Enter obvious puns about the ‘ambition’ this group of Calgary artists and comic enthusiasts must have had going into a project like this. Whatever you want you call it, the company has managed to stick to their proverbial guns since day one – five anthologies, several individual works, and a few line up changes later, Vicious Ambitious are still around making waves on the Calgary comic book map.
The current V.A. line up includes Nick Johnson, Vince Smith, Chris Peterson, Steve Gervais, Conor Geoghegan, and Gord Cummings.
“Every year the process to put together the anthology gets a lot tighter,” says Smith, who writes the V.A. published series Nobodies, “and at the same time we’re still trying new things with the expo and the company itself. I like the fact that it’s our own thing, and we’re our own editors, managers, and bosses. ”

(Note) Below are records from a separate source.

Relaxed structures from a DFT study of an N vacancy near the interface of Si3N4 on Si(111)

They can include metastable forms and reference structures, such as a clean host or a free molecule. Learned potentials proposed many of the starting structures, and made any amorphous part.

A periodic cell (H50N165Si344, charge -1), relaxed in HSE06:
559
Lattice="11.5491 13.3358 0 -11.5491 13.3358 0 -0.9832 0.6514 26.3475" pbc="T T T"
Si -4.118 6.498 0.446
Si 1.605 3.382 0.507
Si -0.414 6.672 0.46
Si 1.612 16.722 0.482
Si -4.095 19.837 0.521
Si -0.39 20.018 0.49
Si 3.606 6.914 0.557
Si 1.779 10.169 0.65
Si 3.622 20.262 0.559
Si 1.762 23.53 0.619
Si -5.86 10.214 0.696
Si 5.688 10.165 0.651
Si 11.217 13.643 0.733
Si -0.324 13.651 0.723
Si -6.267 16.946 0.711
Si 5.281 16.924 0.695
Si -8.057 13.529 0.769
Si 3.491 13.511 0.762
Si -2.23 10.236 0.92
Si -2.236 23.562 0.916
Si -2.209 3.375 0.99
Si -2.204 16.728 0.992
Si -4.063 13.531 1.149
Si 7.484 13.504 1.139
Si 1.64 5.682 1.185
Si -0.237 8.99 1.25
Si 1.66 19.02 1.189
Si -0.235 22.339 1.248
Si 7.476 8.847 1.4
Si -4.075 8.851 1.378
Si -7.873 9.114 1.422
Si 3.687 9.09 1.443
Si -9.972 12.399 1.488
Si -6.08 12.408 1.544
Si 1.574 12.388 1.483
Si 5.469 12.37 1.502
Si -6.106 19.103 1.545
Si 5.448 19.09 1.518
Si -2.225 5.655 1.588
Si -8.057 15.724 1.573
Si 3.488 15.711 1.559
Si -4.285 15.823 1.608
Si 7.263 15.799 1.601
Si -2.198 18.996 1.63
Si -0.228 2.407 1.72
Si -0.222 15.75 1.708
Si -2.116 12.425 1.789
Si 9.431 12.411 1.796
Si 1.673 5.688 3.67
Si -0.221 9.011 3.709
Si 1.684 19.027 3.669
Si -0.216 22.356 3.706
Si -4.094 8.985 3.782
Si 3.641 9.049 3.806
Si 7.451 8.982 3.796
Si -7.908 9.065 3.79
Si -2.194 5.711 3.928
Si -9.911 12.401 3.86
Si -6.055 12.417 3.884
Si 1.636 12.392 3.854
Si 5.49 12.394 3.853
Si -7.986 15.728 3.918
Si 3.562 15.723 3.904
Si -4.155 15.764 3.944
Si 7.391 15.752 3.938
Si -6.037 19.085 3.903
Si 5.52 19.084 3.881
Si -0.242 2.382 4.028
Si -0.237 15.722 4.017
Si -2.18 19.048 3.956
Si -2.114 12.395 4.07
Si 9.43 12.389 4.077
Si 1.698 7.904 4.533
Si 1.705 21.248 4.524
Si 3.571 4.62 4.647
Si -2.145 7.95 4.617
Si 7.426 11.247 4.596
Si -7.966 11.28 4.604
Si -4.116 11.254 4.593
Si 3.579 11.268 4.601
Si 3.58 17.954 4.63
Si -2.139 21.292 4.619
Si -0.227 4.63 4.657
Si -6.019 7.961 4.66
Si 5.528 7.958 4.683
Si -0.21 11.208 4.678
Si -9.872 14.597 4.746
Si -6.054 14.63 4.713
Si -2.209 14.645 4.742
Si 1.677 14.591 4.735
Si 5.491 14.611 4.691
Si 9.336 14.638 4.749
Si -4.123 17.966 4.724
Si -0.214 17.964 4.663
Si 7.425 17.959 4.713
Si -0.207 24.549 4.682
Si 1.7 7.909 6.93
Si -7.944 11.286 6.947
Si 3.598 11.275 6.947
Si 1.707 21.254 6.92
Si -0.249 4.609 7.025
Si -2.163 7.943 6.984
Si -6.022 7.962 7.015
Si 5.52 7.958 7.033
Si -4.124 11.288 6.969
Si -0.225 11.271 7.018
Si 7.415 11.281 6.969
Si 5.518 14.62 7.046
Si -7.955 17.936 7.036
Si -0.243 17.944 7.025
Si 3.599 17.938 7.016
Si -2.158 21.285 6.981
Si -0.225 24.611 7.021
Si -4.099 4.617 7.057
Si -9.865 14.613 7.092
Si -6.027 14.632 7.063
Si -2.202 14.624 7.09
Si 1.685 14.608 7.081
Si 9.343 14.62 7.096
Si -4.1 17.955 7.065
Si 1.699 10.144 7.714
Si -2.187 10.18 7.71
Si -0.219 20.168 7.748
Si -2.19 23.518 7.707
Si 1.708 23.491 7.707
Si -4.103 6.844 7.791
Si -0.226 6.828 7.764
Si 3.61 6.811 7.81
Si -6.035 10.194 7.786
Si 5.505 10.188 7.799
Si -11.803 13.517 7.844
Si -7.929 13.48 7.803
Si -0.254 13.515 7.835
Si 3.617 13.47 7.793
Si 1.669 16.845 7.848
Si -4.101 20.185 7.787
Si 3.62 20.15 7.789
Si -2.181 3.499 7.871
Si 1.661 3.513 7.866
Si -4.13 13.499 7.871
Si 7.412 13.489 7.864
Si -2.18 16.835 7.871
Si 5.54 16.846 7.858
Si -6.007 16.851 7.881
Si -2.186 10.188 10.034
Si 1.699 10.178 10.038
Si -2.189 23.522 10.028
Si 1.713 23.534 10.028
Si -4.121 6.831 10.143
Si -0.224 6.817 10.115
Si -6.033 10.199 10.148
Si -7.907 13.478 10.138
Si 3.638 13.464 10.127
Si -4.116 20.173 10.132
Si -0.212 20.16 10.092
Si 1.651 3.518 10.247
Si 3.634 6.785 10.181
Si 5.503 10.189 10.162
Si -11.795 13.556 10.216
Si -0.246 13.556 10.206
Si -2.198 16.811 10.249
Si 5.579 16.847 10.248
Si 1.661 16.854 10.222
Si 3.647 20.126 10.157
Si -2.196 3.474 10.251
Si -4.134 13.505 10.27
Si 7.407 13.482 10.259
Si -5.96 16.848 10.273
Si -0.243 9.08 10.715
Si -0.227 22.427 10.675
Si -7.965 9.034 10.813
Si 3.568 9.025 10.842
Si -4.088 9.071 10.833
Si 3.624 15.694 10.834
Si -4.092 22.406 10.838
Si -2.182 5.735 10.88
Si -9.842 12.411 10.887
Si -2.165 12.377 10.886
Si 1.7 12.396 10.868
Si 9.384 12.371 10.884
Si -7.924 15.707 10.857
Si -2.174 19.079 10.851
Si 1.692 5.755 11.029
Si 1.707 19.094 10.991
Si -0.273 2.44 11.143
Si -6.057 12.373 11.103
Si 5.48 12.361 11.111
Si -0.264 15.781 11.117
Si -5.977 19.072 11.109
Si 5.563 19.063 11.115
Si -4.085 15.693 11.225
Si 7.453 15.679 11.169
Si -0.276 9.086 13.004
Si -0.243 22.436 12.953
Si -8.035 9.071 13.121
Si 3.621 15.689 13.131
Si -2.184 5.791 13.202
Si 3.478 9.046 13.157
Si -4.133 9.089 13.152
Si 9.39 12.343 13.206
Si -2.163 12.368 13.21
Si -9.864 12.485 13.228
Si 1.67 12.457 13.203
Si -7.915 15.704 13.16
Si -2.165 19.152 13.163
Si -4.135 22.422 13.156
Si 1.777 5.8 13.424
Si 1.813 19.15 13.37
Si -6.129 12.326 13.535
Si 5.403 12.314 13.546
Si -0.304 2.559 13.59
Si 7.47 15.628 13.648
Si -0.282 15.918 13.55
Si -5.908 19.101 13.552
Si 5.614 19.075 13.572
Si -4.061 15.653 13.744
Si -2.138 21.4 13.823
Si -2.176 8.036 13.869
Si -0.202 11.265 13.886
Si -0.18 24.597 13.881
Si -6.092 8.111 14.001
Si 5.447 8.117 14.019
Si -4.084 11.259 14.014
Si 7.458 11.251 14.01
Si 1.679 14.707 14.02
Si 1.578 21.42 14.015
Si 1.526 8.065 14.081
Si -9.86 14.742 14.068
Si 3.665 17.812 14.096
Si -7.853 17.852 14.086
Si -0.253 5.019 14.236
Si -8.136 11.145 14.151
Si 3.382 11.127 14.166
Si -0.218 18.387 14.164
Si -1.997 14.418 14.321
Si 9.524 14.377 14.332
Si 5.325 14.54 14.344
Si -3.899 4.631 14.354
Si -6.205 14.536 14.368
Si -3.856 18.028 14.371
H -3.915 11.083 15.491
H 7.636 11.057 15.477
N -1.751 21.6 15.503
N -1.879 8.197 15.588
N 5.375 8.738 15.632
N -6.124 8.764 15.606
N 0.133 11.226 15.622
N 0.163 24.553 15.615
N 1.971 14.774 15.727
N 3.55 17.195 15.693
N -7.894 17.276 15.712
N 1.13 21.788 15.724
N 1.017 8.429 15.796
N -8.511 10.497 15.789
N 2.974 10.47 15.8
N -9.573 14.891 15.778
H 7.138 15.372 15.816
N -0.471 19.216 15.759
N -0.554 5.839 15.854
N 9.8 13.534 15.88
N -1.676 13.59 15.871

Rocket Juice features contributions from V.A. members Johnson, Geoghegan, Gervais, and Smith, with additional contributions from C. Eric Peters, Chris Desiatnyk, Ryan Brown, and Ian Pond. The collection begins, however, with a guest story from local pseudo-celebrity, (largely thanks to her work on Secret History of the Authority: Hawksmoor and brand new Wildstorm title North 40) Fiona Staples.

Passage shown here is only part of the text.